Thursday, July 9, 2009
Thoughts about Attachment
I’ve been thinking about how people say that animals can only live in the moment, and that they don’t miss the past or worry about their future. Yet, I know that some of my animals do miss me when I’m not here and appear to be upset if things change. So, in that sense, they do miss their past experiences or they miss their past routines if I am not present to continue to do what they have come to expect me to do with them. And they also miss my presence and the attention I have given to them.
I could clearly tell that Pepper, our dear departed dog, was always extremely sad when my husband would take out his suitcase and when I would leave with him to drive him to the airport. She was visibly relieved to see me return, but still pined for him until he came home. When I go off to work on a video production, Silk usually spends a lot of her day when I am gone standing at the gate, watching for me to pull into the driveway. When my husband feeds the horses and does the evening chores, putting them in their stalls and locking up the barn, Silk is anxious because I’m not there. Is she worrying about the future and whether she will see me again?
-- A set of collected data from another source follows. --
{"formula": "Sc2ZrAl5 (100) surface", "sg": "No. 139", "case": "4.1 Å thick film", "xc": "r2SCAN+D3(BJ)-ATM+SOC", "work function φ [eV]": 3.8}
{"formula": "FeCo2Ga (110) surface", "sg": "No. 225", "case": "6.0 Å thick film", "xc": "GGA-PBEsol", "work function φ [eV]": 4.9}
{"formula": "BaAgCuSb2 (100) surface", "sg": "No. 129", "case": "4.7 Å thick film", "xc": "HSE", "work function φ [eV]": 3.7}
{"formula": "Hf6ZrTi2", "sg": "P6/mmm", "case": "(11-20) surface, 9.7 Å film", "xc": "HSEsol", "work function φ [eV]": 4.4}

Simulation summary

monoclinic CsInSe₂ in No. 15 | r²SCANh | E_f -1.2 eV atom⁻¹
arsenopyrite-type FeAsTe, no spin | r2SCAN meta-GGA | E_f -0.1 eV atom⁻¹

I know that there are a lot of people who think it’s wrong to compare animals to children or give them human attributes. But how can someone not believe that we share similar emotions with animals? My animals and I both feel jealousy and sadness and loneliness and grief, and of course, happiness and love. It makes me realize how difficult it is to not become too attached to another being -- human or animal -- since many of the things that hurt when they are gone are the things that you love when you are with them. What’s different is that people are able to rationalize about how you need to let go and trust that the one you love will return, but an animal can’t. Silk will learn from the repetition of my coming and going that I will eventually be back, but she has no way of knowing when that will be and that causes her anxiety.
So, as I go off to shoot a video for the next couple of days, I will carry with me a touch of sadness. I will know that my horse is spending a lot of her time waiting for me at the gate, no matter how many times my husband reassures her that I will be back by Saturday morning. And I don’t know which one of us will be happier when I come home and see her eager face light up as my car pulls in the driveway.